According to the webclip project description, what does the tool use to identify and extract the primary article or content from a URL? Please answer in a few words.

### EXCERPT

****

A tool to fetch the main content of a webpage and convert it to Markdown or plain text.

These details have not been verified by PyPI

Project links

Homepage

License
- OSI Approved :: MIT License
Operating System
- OS Independent
Programming Language
- Python :: 3

Project description

webclip

webclip is a powerful Python tool to fetch, extract, and convert the main content of webpages into clean, readable Markdown or plain text. It intelligently removes clutter like ads, headers, and navigation bars, letting you focus on the article's core content.

It can be used as a command-line application for quick conversions, batch processing, or as a library in your own Python projects.

Features

Smart Content Extraction: Uses readability to identify and extract the primary article or content from any URL
Dual Output Formats: Converts cleaned HTML to either rich Markdown or customizable plain text
Batch Processing: Process multiple URLs from files or stdin for automation
Robust Network Handling: Built-in retry logic with exponential backoff for unreliable connections
Flexible Text Options: Fine-tune output by removing links, images, emphasis, tables, or lists
Metadata Extraction: Optionally include page titles, status codes, and content information
Multiple Input Methods: Single URLs, file lists, or piped input from other commands
Library Integration: Clean API for use in your own Python projects

Installation

To install webclip, you can clone the repository and install it using pip:

# Clone the repository
git clone https://github.com/your-username/webclip.git
cd webclip

# Install the package in editable mode
# (Your changes to the source code will be reflected immediately)
pip install -e .

This will install the package and its dependencies, and make the webclip command available in your terminal.

Dependencies

requests
readability-lxml
html2text

Command-Line Usage

Basic Examples

Get plain text content:

webclip "https://en.wikipedia.org/wiki/Python_(programming_language)"

Get Markdown output:

webclip "https://www.example.com/article" --markdown

Include source URL and metadata:

webclip "https://www.example.com/article" -m -i --metadata

Batch Processing

Process URLs from a file:

# Create a file with URLs (one per line)

****

### EXTRACTED RECORDS
amorphous GaSe (atomic ratio Ga:Se = 27:73)
functional: ML-r²SCAN+rVV10
remark: a learned potential made the glass
density: 4.53 g/cm^3

amorphous Si83Al17 oxynitride with 71% N
functional: ML-r²SCAN+rVV10
remark: a learned potential made the glass
density: 2.95 g/cm^3

amorphous TiCoSiB (atomic ratio Ti:Co:Si:B = 73:9:3:15)
functional: ML-r²SCAN
remark: a learned potential made the glass
density: 4.89 g/cm^3

amorphous La60Ba30Nb10 oxide
functional: ML-r²SCAN+rVV10
remark: a learned potential made the glass
density: 5.78 g/cm^3

amorphous InSbSe (atomic ratio In:Sb:Se = 58:14:28)
functional: ML-r²SCAN+rVV10
remark: a learned potential made the glass
density: 6.16 g/cm^3

amorphous Zr69Ta25Bi6 oxide
functional: ML-r²SCAN+rVV10
remark: a learned potential made the glass
density: 6.46 g/cm^3

amorphous Ge<sub>14.3</sub>Ti<sub>11.3</sub>Si<sub>7.7</sub>O<sub>66.7</sub>
functional: ML-r²SCAN+rVV10
remark: a learned potential made the glass
density: 3.32 g/cm^3

amorphous Ag77In14W9 oxide
functional: ML-r²SCAN+rVV10
remark: a learned potential made the glass
density: 7.56 g/cm^3

amorphous Ta<sub>15.1</sub>Ge<sub>12.2</sub>Zn<sub>2.6</sub>Al<sub>2.2</sub>O<sub>67.9</sub>
functional: ML-r²SCAN+rVV10
remark: a learned potential made the glass
density: 5.91 g/cm^3

amorphous Ti<sub>14.8</sub>Hf<sub>12.8</sub>Al<sub>6.9</sub>O<sub>65.5</sub>
functional: ML-r²SCAN+rVV10
remark: a learned potential made the glass
density: 6.09 g/cm^3

amorphous Si73Bi21Mg6 oxynitride with 50% N
functional: ML-r²SCAN+rVV10
remark: a learned potential made the glass
density: 4.16 g/cm^3

amorphous Fe56B31Ga13
functional: ML-r²SCAN
remark: a learned potential made the glass
density: 7.13 g/cm^3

****

### ANSWER BOX
readability